Predicting Corporate Loan Defaults Using Deep Learning Algorithms and a Comparative Analysis with Linear Models: A Case Study of a Major Commercial Bank
Pages 1-42
https://doi.org/10.30699/ijf.2025.444059.1460
Mohammad Ahmadi Azar, Reza Tehrani, Seyed Mojtabi Mirlohi
Abstract In today's complex economic landscape, accurately predicting events such as customer loan defaults presents a significant challenge for financial institutions. Traditional methods have shown limitations in accuracy, prompting the adoption of data-driven machine learning techniques for enhanced predictive capabilities. This study investigates the efficacy of novel machine-learning algorithms compared with linear models for predicting loan defaults at a major commercial bank.
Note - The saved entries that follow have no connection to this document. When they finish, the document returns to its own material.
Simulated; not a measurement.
{"formula": "Ag6TaVSe8", "space_group": "P-4m2", "property": "infrared spectrum", "method": {"name": "r²SCAN+rVV10, from the harmonic vibrations at Γ and the Born charges, with the response to a field in r²SCAN", "program": "dft", "known_error": "In our tests of r²SCAN on 200 measured infrared and Raman lines of 41 crystals, half of the frequencies were within 1.6% and nine in ten within 7%, soft ones worst, but no intensity was compared with a measurement."}, "notes": ["By symmetry, the optical modes are 5A1 + 3B1, seen in Raman spectra alone; 9B2 + 12E, seen in both Raman and infrared spectra; and 4A2, seen in neither.", "Only a few kinds of bond are examined in naming a mode's motion, so it may also stretch others.", "The lines are at their harmonic, transverse frequencies. Stability away from Γ wasn't calculated. Intensities are areas, averaged over directions and for a mole of the formula as it's written. A relative one has the largest as 100, and is null where symmetry forbids the line. Brackets give the direction of the field that is absorbed. Only the main shares of the kinetic energy are given.", "The values leave out spin–orbit coupling.", "The remaining notes are on the crystal's structure and ground state.", "r²SCAN+rVV10 puts Cu's and Ag's filled d levels too high, so such a compound's gap is typically 0.6 to 1.1 eV too narrow, and can close."], "caution": "Some of these results are doubtful; see the notes after them.", "structure": {"cell": {"a": 8.651, "c": 6.121}, "sites": [["Ag", "1a", 0, 0, 0], ["Ag", "1b", 0.5, 0.5, 0], ["Ag", "4i", 0.2489, 0.2489, 0.5], ["Ta", "1c", 0.5, 0.5, 0.5], ["V", "1d", 0, 0, 0.5], ["Se", "4j", 0.2249, 0, 0.2743], ["Se", "4k", 0.2661, 0.5, 0.2669]], "relaxed_in": "r²SCAN+rVV10", "starting_structure": "a guess, made by putting other elements into another crystal's structure, and relaxing or resizing it with learned potentials"}, "values": {"infrared_active_lines": 21, "strongest_line_cm-1": 249, "its_intensity_km_per_mol": 150, "total_intensity_km_per_mol": 492, "highest_polar_longitudinal_frequency_cm-1": 314, "lines": [{"frequency_cm-1": 13, "symmetry": "A2", "relative_intensity": null, "raman_active": false, "kinetic_energy": "Ag 67%, Se 33%"}, {"frequency_cm-1": 30, "symmetry": "B2 (∥ c)", "relative_intensity": 0, "raman_active": true, "kinetic_energy": "Ag 47%, Se 40%"}, {"frequency_cm-1": 31, "symmetry": "E (⊥ c)", "relative_intensity": 0, "raman_active": true, "kinetic_energy": "Ag 73%, Se 27%"}, {"frequency_cm-1": 31, "symmetry": "A2", "relative_intensity": null, "raman_active": false, "kinetic_energy": "Ag 73%, Se 27%"}, {"frequency_cm-1": 36, "symmetry": "E (⊥ c)", "relative_intensity": 0, "raman_active": true, "kinetic_energy": "Ag 71%, Se 29%"}, {"frequency_cm-1": 56, "symmetry": "E (⊥ c)", "relative_intensity": 0, "raman_active": true, "kinetic_energy": "Ag 53%, Se 36%"}, {"frequency_cm-1": 74, "symmetry": "B1", "relative_intensity": null, "raman_active": true, "kinetic_energy": "Ag 69%, Se 31%"}, {"frequency_cm-1": 93, "symmetry": "B2 (∥ c)", "relative_intensity": 9, "raman_active": true, "kinetic_energy": "Ag 66%, Se 32%"}, {"frequency_cm-1": 97, "symmetry": "E (⊥ c)", "relative_intensity": 20, "raman_active": true, "kinetic_energy": "Ag 60%, Se 32%"}, {"frequency_cm-1": 101, "symmetry": "B2 (∥ c)", "relative_intensity": 3, "raman_active": true, "kinetic_energy": "Ag 48%, Se 33%, Ta 19%"}, {"frequency_cm-1": 103, "symmetry": "B2 (∥ c)", "relative_intensity": 0, "raman_active": true, "kinetic_energy": "Ag 79%, Ta 18%"}, {"frequency_cm-1": 103, "symmetry": "E (⊥ c)", "relative_intensity": 0, "raman_active": true, "kinetic_energy": "Ag 60%, Ta 31%"}, {"frequency_cm-1": 103, "symmetry": "A1", "relative_intensity": null, "raman_active": true, "kinetic_energy": "Ag 80%, Se 20%"}, {"frequency_cm-1": 124, "symmetry": "B2 (∥ c)", "relative_intensity": 4, "raman_active": true, "kinetic_energy": "Ag 56%, Se 30%"}, {"frequency_cm-1": 125, "symmetry": "E (⊥ c)", "relative_intensity": 10, "raman_active": true, "kinetic_energy": "Ag 46%, Se 38%, V 16%"}, {"frequency_cm-1": 161, "symmetry": "A2", "relative_intensity": null, "raman_active": false, "kinetic_energy": "Se 69%, Ag 31%"}, {"frequency_cm-1": 166, "symmetry": "E (⊥ c)", "relative_intensity": 0, "raman_active": true, "kinetic_energy": "Se 72%, Ag 27%"}, {"frequency_cm-1": 174, "symmetry": "A1", "relative_intensity": null, "raman_active": true, "kinetic_energy": "Se 94%"}, {"frequency_cm-1": 175, "symmetry": "E (⊥ c)", "relative_intensity": 3, "raman_active": true, "kinetic_energy": "Se 80%, Ag 20%"}, {"frequency_cm-1": 176, "symmetry": "A2", "relative_intensity": null, "raman_active": false, "kinetic_energy": "Se 71%, Ag 29%"}, {"frequency_cm-1": 177, "symmetry": "B1", "relative_intensity": null, "raman_active": true, "kinetic_energy": "Se 96%"}, {"frequency_cm-1": 177, "symmetry": "E (⊥ c)", "relative_intensity": 3, "raman_active": true, "kinetic_energy": "Se 81%, Ag 18%"}, {"frequency_cm-1": 185, "symmetry": "B2 (∥ c)", "relative_intensity": 2, "raman_active": true, "kinetic_energy": "Se 69%, Ag 29%"}, {"frequency_cm-1": 186, "symmetry": "A1", "relative_intensity": null, "raman_active": true, "kinetic_energy": "Se 95%"}, {"frequency_cm-1": 193, "symmetry": "E (⊥ c)", "relative_intensity": 0, "raman_active": true, "kinetic_energy": "Se 75%, Ag 25%"}, {"frequency_cm-1": 196, "symmetry": "B1", "relative_intensity": null, "raman_active": true, "kinetic_energy": "Se 74%, Ag 26%"}, {"frequency_cm-1": 200, "symmetry": "B2 (∥ c)", "relative_intensity": 3, "raman_active": true, "kinetic_energy": "Se 73%, Ag 27%"}, {"frequency_cm-1": 213, "symmetry": "A1", "relative_intensity": null, "raman_active": true, "kinetic_energy": "Se 95%"}, {"frequency_cm-1": 233, "symmetry": "A1", "relative_intensity": null, "raman_active": true, "kinetic_energy": "Se 96%", "motion": "stretches Ta–Se"}, {"frequency_cm-1": 249, "symmetry": "B2 (∥ c)", "relative_intensity": 43, "raman_active": true, "kinetic_energy": "Se 57%, Ta 38%", "motion": "stretches Ta–Se"}, {"frequency_cm-1": 249, "symmetry": "E (⊥ c)", "relative_intensity": 100, "raman_active": true, "kinetic_energy": "Se 58%, Ta 38%", "motion": "stretches Ta–Se"}, {"frequency_cm-1": 312, "symmetry": "E (⊥ c)", "relative_intensity": 80, "raman_active": true, "kinetic_energy": "V 77%, Se 21%", "motion": "stretches V–Se"}, {"frequency_cm-1": 312, "symmetry": "B2 (∥ c)", "relative_intensity": 47, "raman_active": true, "kinetic_energy": "V 77%, Se 21%", "motion": "stretches V–Se"}]}, "ground_state": {"method": "r²SCAN+rVV10", "program": "dft", "energy_above_hull_meV_per_atom": 44, "magnetic_order": "none"}, "notes_on_the_results": {"notes": ["The Born charges, as means over directions and each element's atoms, are 0.39 for Ag, 1.84 for Ta, 1.29 for V and −0.68 for Se. A line's dipole needn't follow from the mean Born charges, since their principal values run from −1.79 to 0.01 for Se.", "The lowest vibration at Γ, at 13 cm⁻¹, is too near zero to tell whether the crystal would distort."]}, "run_times": {"this_property": ["r²SCAN+rVV10 finite-difference Γ-point phonons with their ground state (16 atoms, 54 k-points): 2.9 min on 16 vCPUs (AMD EPYC).", "r²SCAN DFPT permittivity and Born charges with their ground state (16 atoms, 54 k-points, further k-points of its own for the field's response): 39 s on 16 vCPUs (AMD EPYC).", "Together these used 57 vCPU-minutes."]}}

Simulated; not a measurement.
{"formula": "Sc2MnFeSi2C", "space_group": "Cm", "property": "relaxed structure and formation energy", "method": {"name": "r²SCAN", "program": "dft", "known_error": "On magnetic metals in our tests, it missed measured formation enthalpies by 0.08 eV per atom and volumes by 2% on average. Its competing phases and elements may have used any of our builds. Put on one zero, their energies agreed within 0.13 meV per atom in nine of ten, but about one magnetic run in fifty ended in another state."}, "notes": ["A learned potential took the relaxation's first steps, and DFT finished it. No distortion of lower symmetry was looked for, except any that an order of spins or orbitals brings, so the crystal may be unstable against one.", "The hull is built from a list of measured and predicted phases of these elements, in the same method. Most of those were relaxed by a learned potential and then loosely by DFT, which in a few left the potential's cell as it was.", "In our tests the cohesive energies of 22 transition metals missed by 0.4 eV per atom on average, and a compound carries its elements' errors in proportion.", "The states at the Fermi level are averaged over about 0.1 eV.", "A label such as Sc1 counts that element's sites, in the structure's order.", "Our list of phases has no other structure of this formula, so none was compared.", "r²SCAN puts the magnetic metals Cr, Fe and Co too low in energy beside many of their compounds, so one that has been made can seem unstable, most of all where that element is among its competing phases. In our tests, the formation energies of CoSb, Co₂P, Zr₂Co, HfCo₂, FeGe, FeSi and Cr₃Si lay about 0.1 to 0.2 eV per atom above measured ones, but those of Pt's alloys with Cr or Fe (CrPt₃, FePt, FePt₃ and Fe₃Pt) lay about as far below.", "r²SCAN can give a metal moments that are too large, or that the real one lacks, and can choose the wrong order."], "structure": {"cell": {"a": 10.338, "b": 3.587, "c": 6.615, "beta": 126.44}, "sites": [["Sc", "2a", 0, 0, 0], ["Sc", "2a", 0.1321, 0, 0.5691], ["Mn", "2a", 0.3628, 0, 0.1994], ["Fe", "2a", 0.7689, 0, 0.3704], ["Si", "2a", 0.4231, 0, 0.6117], ["Si", "2a", 0.7051, 0, 0.9545], ["C", "2a", 0.5659, 0, 0.2854]], "relaxed_in": "r²SCAN", "before_relaxation": {"source": "a calculated one from the Open Quantum Materials Database", "space_group": "Cm", "cell": {"a": 10.231, "b": 3.779, "c": 6.429, "beta": 128.41}, "sites": [["Sc", "2a", 0, 0, 0], ["Sc", "2a", 0.1249, 0, 0.5784], ["Mn", "2a", 0.3593, 0, 0.1914], ["Fe", "2a", 0.7693, 0, 0.3906], ["Si", "2a", 0.4104, 0, 0.5949], ["Si", "2a", 0.7122, 0, 0.9851], ["C", "2a", 0.5637, 0, 0.2903]]}}, "values": {"formation_energy_eV_per_atom": -0.598, "energy_above_hull_meV_per_atom": 5, "cohesive_energy_eV_per_atom": 5.3, "band_gap_eV": 0.0, "states_at_fermi_level_per_eV_per_atom": 0.39, "unenhanced_sommerfeld_coefficient_mJ_per_K2_per_mol_of_atoms": 0.91, "density_g_per_cm3": 4.52, "volume_Å3_per_atom": 14.1, "magnetic_order": "antiferromagnetic", "kind_of_order_is_decided_in_this_method": true, "net_moment_μB_per_formula_unit": 0.0, "dimensions_of_bonding": 3, "is_polar": true, "nearest_neighbours_Å": {"Fe–C": 1.82, "Mn–C": 1.82, "Fe–Si": 2.3, "Mn–Si": 2.32, "Sc–C": 2.38}, "neighbours": {"Sc1": "2 C at 2.39 Å (97° apart), 5 Si (2 at 2.83, 1 at 2.88 and 2 at 2.93 Å), 2 Fe at 2.98 Å, 3 Mn (2 at 3.03 and 1 at 3.15 Å) and 5 Sc (1 at 3.15, 2 at 3.59 and 2 at 3.60 Å) [1 more Fe at 3.35 Å]", "Sc2": "2 C at 2.38 Å (98° apart), 5 Si (2 at 2.83, 1 at 2.85 and 2 at 2.95 Å), 3 Mn (2 at 2.98 and 1 at 3.36 Å), 3 Fe (2 at 3.03 and 1 at 3.16 Å) and 5 Sc (1 at 3.15, 2 at 3.59 and 2 at 3.60 Å)", "Mn": "1 C at 1.82 Å, 3 Si (2 at 2.32 and 1 at 2.41 Å), 2 Fe at 2.60 Å and 6 Sc at 2.98 to 3.36 Å", "Fe": "1 C at 1.82 Å, 3 Si (2 at 2.30 and 1 at 2.42 Å), 2 Mn at 2.60 Å and 5 Sc (2 at 2.98, 2 at 3.03 and 1 at 3.16 Å)", "Si1": "2 Fe at 2.30 Å, 1 Si at 2.41 Å, 1 Mn at 2.41 Å and 5 Sc (2 at 2.83, 1 at 2.85 and 2 at 2.95 Å)", "Si2": "2 Mn at 2.32 Å, 1 Si at 2.41 Å, 1 Fe at 2.42 Å and 5 Sc (2 at 2.83, 1 at 2.88 and 2 at 2.93 Å)", "C": "1 Mn at 1.82 Å, 1 Fe at 1.82 Å (Mn–C–Fe 180°) and 4 Sc (2 at 2.38 and 2 at 2.39 Å) [CMnFeSc₄ octahedron, angles 83 to 98°]"}, "shortest_distances_of_other_pairs_Å": {"Mn–Mn": 3.59, "Fe–Fe": 3.59}, "lowest_mixture_of_other_formulas": [{"formula": "ScFe2Si2", "space_group": "Pbcm", "share_of_atoms": 0.357, "formation_energy_eV_per_atom": -0.567, "structure_is_from": "the Materials Project"}, {"formula": "Sc2Mn2Si2C", "space_group": "C2/m", "share_of_atoms": 0.333, "formation_energy_eV_per_atom": -0.615, "structure_is_from": "OQMD"}, {"formula": "Sc3MnC4", "space_group": "Immm", "share_of_atoms": 0.191, "formation_energy_eV_per_atom": -0.554, "structure_is_by_analogy": true}, {"formula": "Sc2MnSi2", "space_group": "C2/m", "share_of_atoms": 0.119, "formation_energy_eV_per_atom": -0.754, "structure_is_by_analogy": true}], "energy_above_that_mixture_meV_per_atom": 5}, "notes_on_the_results": {"notes": ["The formation energy is relative to hcp Sc (ferromagnetic in r²SCAN, unlike the real metal; the moments lower that metal by about 40 meV per Sc atom), antiferromagnetic δ-Mn (lower in r²SCAN than its usual form), ferromagnetic bcc Fe, diamond Si and graphite."]}, "run_times": {"relaxation_and_ground_state": ["The learned potential PET-OMat, first guess at the structure, which DFT may not use (7 atoms): 10 s on 4 vCPUs (AMD EPYC).", "r²SCAN single point (7 atoms, 96 k-points, spin-polarised): 49 s on 4 vCPUs (AMD EPYC).", "r²SCAN relaxation, 8 runs: from 11 s (7 atoms, 400 k-points, 8 steps) to 45 s (14 atoms, 180 k-points, spin-polarised, 8 steps) on 16 vCPUs (AMD EPYC), summing to 3.8 min.", "r²SCAN single point, 2 runs (7 atoms): 16 s (450 k-points, light settings) and 18 s (108 k-points, spin-polarised) on 4 vCPUs (AMD EPYC).", "r²SCAN single point, 38 runs (spin-polarised): from 8 s (7 atoms, 450 k-points, light settings) to 52 s (28 atoms, 120 k-points, light settings) on 16 vCPUs (AMD EPYC), summing to 14 min.", "r²SCAN relaxation (7 atoms, 360 k-points, spin-polarised, 11 steps): 4.0 min on 16 vCPUs (AMD EPYC).", "r²SCAN single point with band energies (14 atoms, 576 k-points, bands at 314 k-points, spin-polarised): 66 s on 16 vCPUs (AMD EPYC).", "Together these used 6.2 vCPU-hours."]}}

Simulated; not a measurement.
{"formula": "CdAl4Sb4S", "space_group": "R3m", "property": "point defect", "of": {"defect": "Sb vacancy", "site": ["Sb", "3a", 0, 0, 0.9475]}, "method": {"name": "HSE06 supercell at one k-point, with the atoms held where r²SCAN+rVV10 left them after a search in PBEsol, and corrected for its size", "program": "VASP 6.6.1, with our DFT code for the band gap and the permittivities, and pydefect 0.10.1 for the correction", "known_error": "Seven anion vacancies' levels were 0.5 eV from measured ones on average."}, "notes": ["Charges from +3 to −3 were calculated, in a supercell of 70 atoms whose images lie 11.4 Å apart. There, at one mean-value k-point, away from Γ, VASP relaxed 22 defect structures with PBEsol, and then, with r²SCAN+rVV10, the best at each charge that the defect held. A relaxation stops, often at its first step in the second functional, once it is predicted to gain under 4 meV more in the first or 8 meV in the second, and that gain is counted. One that runs out of steps may have up to 50 meV left. The size correction (after Kumagai and Oba) uses a static permittivity of 11.3. Of three sites it is on the one that is lowest at a charge of +3, by 0.35 and 0.72 eV in PBEsol. Its other charges were started only there, and on another site its levels may differ. Of the four sites that Sb has, only three were calculated.", "Only the nearest neighbours are listed, so longer bonds may be left out.", "The remaining notes are on the crystal's structure and ground state.", "Without spin–orbit coupling, a narrow gap in r²SCAN+rVV10 of a compound of Sb, Te, Hg or Tl can be too wide as well as too narrow.", "With spin–orbit coupling a gap in r²SCAN+rVV10 is usually too narrow, so it needn't be nearer the real one than the gap without."], "caution": "Some of these results are doubtful; see the notes after them.", "structure": {"cell": {"a": 4.325, "c": 52.529}, "sites": [["Cd", "3a", 0, 0, 0], ["Al", "3a", 0, 0, 0.1961], ["Al", "3a", 0, 0, 0.3936], ["Al", "3a", 0, 0, 0.5973], ["Al", "3a", 0, 0, 0.7948], ["Sb", "3a", 0, 0, 0.1452], ["Sb", "3a", 0, 0, 0.5465], ["Sb", "3a", 0, 0, 0.744], ["Sb", "3a", 0, 0, 0.9475], ["S", "3a", 0, 0, 0.3504]], "relaxed_in": "r²SCAN+rVV10", "starting_structure": "a calculated one, made by putting other elements into a structure from the Materials Project or the Crystallography Open Database and relaxing it with the learned potential PET-OMat"}, "values": {"host_band_gap_eV": 1.34, "stable_charges": [3, 1, -1], "further_charges_may_be_stable": true, "transition_levels": [{"charges": "+3/+1", "above_valence_band_eV": 0.11, "below_conduction_band_eV": 1.24}, {"charges": "+1/-1", "above_valence_band_eV": 0.73, "below_conduction_band_eV": 0.62}]}, "ground_state": {"method": "r²SCAN+rVV10", "program": "our DFT code", "energy_above_hull_meV_per_atom": 16, "magnetic_order": "none"}, "notes_on_the_results": {"notes": ["VASP then ran HSE06 on seven of the defect's structures and on the perfect cell, with the atoms held. Those are the states that were stable in r²SCAN or might become so, and the hybrid hasn't tested any other charge. The valence-band top is the perfect cell's highest level, moved by r²SCAN's step from its k-point to the true top, and the gap of 1.3 eV is HSE06's by our DFT code. These values leave out spin–orbit coupling, which narrows the ground state's gap by 0.20 eV.", "As the Fermi level rises through the gap, the defect's charge goes from +3 to +1, then −1. (+3/+1) lies 0.11 eV above the valence-band top and 1.24 eV below the conduction-band bottom. It takes more than one electron at once (negative U), and there the charge +2 lies 0.29 eV higher. (+1/−1) lies 0.73 eV above the valence-band top and 0.62 eV below the conduction-band bottom. It takes more than one electron at once (negative U), and there the charge 0 lies 0.18 eV higher.", "Counting from the valence-band top, the study from r²SCAN+rVV10's energies, in the same gap, has (+1/−1) at 0.55 eV.", "At a charge of +3, its 3 nearest Al (at first 2.65 Å away) move about 0.55 Å outwards, and its nearest Cd (at first 2.76 Å away) moves about 0.8 Å outwards. At a charge of +1, one Cd atom nearby moves 1.3 Å towards the site, and then has 1 Al at 2.79 Å and 2 S at 2.83 Å. At a charge of −1, one Cd atom nearby moves 1.4 Å, and then has 1 Al at 2.71 Å and 2 S at 2.81 to 2.84 Å.", "That near the valence-band top, and at so high a charge, (+3/+1) may not lie in the gap at all, given the error of the correction for the cell's size.", "The study in r²SCAN has these doubts, which the hybrid hasn't tested. With the Fermi level at the valence-band top, S on Sb's site and a distant vacancy of S together cost 0.8 eV less, so there this vacancy may turn into such a pair."]}, "run_times": {"this_property": ["Our DFT code, r²SCAN single point, 2 runs (10 atoms): 10 s (49 k-points) and 15 s (169 k-points) on 4 vCPUs (AMD EPYC).", "Our DFT code, r²SCAN single point with band energies, 2 runs (10 atoms, 49 k-points): 8 s (bands at 3 k-points) and 13 s (bands at 28 k-points) on 4 vCPUs (AMD EPYC).", "Our DFT code, HSE06 single point (10 atoms, 64 k-points): 55 s on 16 vCPUs (Intel Xeon).", "Our DFT code, r²SCAN single point with band energies (10 atoms, 100 k-points, bands at 4 k-points): 16 s on 4 vCPUs (Intel Xeon Platinum 8124M).", "Our DFT code, r²SCAN DFPT Γ-point phonons, permittivity and Born charges with their ground state (10 atoms, 100 k-points, 200-point k-mesh for the density and further k-points of its own for the field's response): 5.7 min on 4 vCPUs (Intel Xeon 6975P-C).", "pydefect, finite-size charge corrections, 34 runs: 1 to 5 s each on 4 vCPUs, summing to 78 s.", "Its runs, timed or not, include those on the perfect crystal, and the semilocal search for the defect's structures."]}}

Data from over six thousand customer loan files spanning 2019 to 2022 were collected, cleaned, and clustered based on key loan indicators. The accuracy of predicting loan defaults was first evaluated using popular machine learning classification models, including LightGBM, XGBoost, Multilayer Perceptron, and Logistic Regression, and XGBoost performed best. After that, prediction accuracy was evaluated using various time-series machine learning algorithms, with a particular focus on a combined Gradient Boosting and Long Short-Term Memory (LSTM) approach. Results indicate that the combined algorithm outperforms traditional linear models, showing a substantial 40% improvement over the ARIMA algorithm in predicting loan default behavior. This study underscores the potential of advanced machine learning techniques to enhance predictive accuracy in the banking sector, offering valuable insights for risk assessment and financial decision-making.